The GOP chair of the Senate Banking Committee needs several Democrats to approve an effort to integrate the crypto industry into the financial system.
The chair of the NRSC, meanwhile, wants to wipe Senate Democrats off the map in the 2026 midterms.
Both roles belong to the same man: Sen. Tim Scott (R-S.C.). The question is whether those jobs can coexist for one lawmaker in the midst of high-stakes policy negotiations.
Campaign conundrum. The Senate failed to advance the GENIUS Act last week, despite significant bipartisan support.
Much finger-pointing followed. But no senator or outside group went quite as far as the NRSC.
A statement from NRSC Executive Director Jennifer DeCasper – Scott’s former chief of staff and long-time confidant – declared that “Republican leadership is the only path to real crypto wins in Congress … Anyone backing Senate Democrats in hopes of crypto progress is ignoring reality.”

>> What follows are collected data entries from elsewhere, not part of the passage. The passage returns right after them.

{"formula": "NaInSi2O6 (clinopyroxene)", "source": "experimental", "unit cell": "a = 9.9 Å, b = 9.131 Å, c = 5.366 Å"}
{"formula": "ThC0.62 (Fm-3m, NaCl type)", "source": "experimental", "unit cell": "a = 5.303 Å"}
{"formula": "Ag3.97Ba4Si2Te9 (orthorhombic)", "source": "experimental", "unit cell": "b = 13.588 Å, c = 10.225 Å"}
{"formula": "Mn2SiSe4 (orthorhombic)", "source": "experimental", "unit cell": "c = 6.245 Å"}
{"formula": "NH4ClO4 (orthorhombic)", "source": "experimental", "unit cell": "a = 9.202 Å, b = 5.816 Å, c = 7.449 Å"}
{"formula": "Zn (P63/mmc, hcp)", "source": "experimental", "unit cell": "a = 2.66 Å, c = 4.95 Å"}
{"formula": "VO (Fm-3m, B1)", "source": "experimental", "unit cell": "a = 4.12 Å"}
{"formula": "Na3In(PO4)2 (α (low-temperature, monoclinic))", "source": "experimental", "unit cell": "a = 7.127 Å, b = 18.22 Å, c = 8.616 Å"}
{"formula": "K4C60 (I4/mmm, powder, bct)", "source": "experimental", "unit cell": "a = 11.84 Å, c = 10.75 Å"}
{"formula": "CdSnP2 (I-42d, chalcopyrite, 298 K)", "source": "experimental", "unit cell": "a = 5.901 Å, c = 11.514 Å"}
{"formula": "Mg2Sn (Fm-3m, fluorite type)", "source": "experimental", "unit cell": "a = 6.77 Å"}
{"formula": "Ca4Fe2(PO4)4(OH)2(H2O)3 (xanthoxenite)", "source": "experimental", "unit cell": "a = 6.7 Å, b = 8.85 Å, c = 6.54 Å"}
{"formula": "Zr2Al3 (orthorhombic)", "source": "experimental", "unit cell": "a = 9.601 Å, b = 13.906 Å, c = 5.57 Å"}
{"formula": "CaSiN2 (orthorhombic Pbca)", "source": "experimental", "unit cell": "a = 5.123 Å, b = 10.207 Å, c = 14.823 Å"}
{"formula": "Mg2Pb (300 K)", "source": "experimental", "unit cell": "a = 6.86 Å"}
{"formula": "Zr5Ti7O24 (powder, ordered α-PbO2 superstructure, fersmite type)", "source": "experimental", "unit cell": "a = 14.357 Å, b = 5.325 Å, c = 5.02 Å"}
{"formula": "CaPtSb (distorted Ni2In type)", "source": "experimental", "unit cell": "a = 7.317 Å, b = 4.574 Å, c = 7.869 Å"}
{"formula": "Ni12P5 (Ni12P5 LT, annealed at 850 C, multiphase sample)", "source": "experimental", "unit cell": "a = 8.648 Å"}
{"formula": "MnGd2Mn2Ge3O12 (Ia-3d, garnet)", "source": "experimental", "unit cell": "a = 12.555 Å"}
{"formula": "HgIn2Te4 (I-4, defect chalcopyrite, structure assignment marked uncertain, 298 K)", "source": "experimental", "unit cell": "a = 6.186 Å, c = 12.37 Å"}
{"formula": "CuV2S4 (Fd-3m, spinel)", "source": "experimental", "unit cell": "a = 9.808 Å"}
{"formula": "Bi2Sr2Ca4Cu5O14 (film, 2245, as-grown MBE film, 2245-like, nominal composition)", "source": "experimental", "unit cell": "c = 50.4 Å"}
{"formula": "CuHg(SCN)4 (orthorhombic)", "source": "experimental", "unit cell": "a = 9.03 Å, b = 7.68 Å, c = 15.15 Å"}
{"formula": "BN (F-43m, zincblende)", "source": "experimental", "unit cell": "a = 3.611 Å"}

The implications weren’t lost on Sen. Gary Peters (D-Mich.), who led the DSCC for the 2024 cycle. The crypto-backed campaign finance network Fairshake spent big in 2024 and is poised to do so again in 2026.
Crypto “will reward people who vote with them, and they will punish people who don’t vote with them,” Peters said.
Peters argued Scott’s twin roles constituted “major conflicts of interest.”
In a statement, Senate Banking Committee spokesperson Jeff Naft said Scott “has been committed to working in a bipartisan manner to advance a regulatory framework for digital assets, and he’s delivered results with the GENIUS Act – only for Democrats to play politics at the finish line.”
No worries! A number of senators said they’re not sweating Scott’s approach. “Sen. Scott really does want to get this done, and I think we will get it done,” Sen. Mike Rounds (R-S.D.) said.
And Scott isn’t the only campaign chair involved in the negotiations. The bill’s lead Democratic co-sponsor, Sen. Kirsten Gillibrand (N.Y.), chairs the DSCC.
We asked Gillibrand whether it was a problem that Scott was straddling leadership of both Senate Banking and the NRSC.
“I can’t speak for the chairman, but I’m optimistic we will get good legislation done soon,” Gillibrand said of Scott. The New York Democrat dismissed the dilemma of working on policy with Republicans while trying to defeat them in elections as “unrelated and irrelevant.”
Tactics, tactics. Republican Sen. Cynthia Lummis (Wyo.), one of the lead GOP negotiators, said the talks are a “delicate dance,” but Scott is giving her and Sen. Bill Hagerty (R-Tenn.) room to negotiate.
“He’ll come into the room, set the stage, say, ‘this is my bottom line. This is what I feel I have to have, and beyond that, work it out.’ And then he kind of leaves it to us,” Lummis said.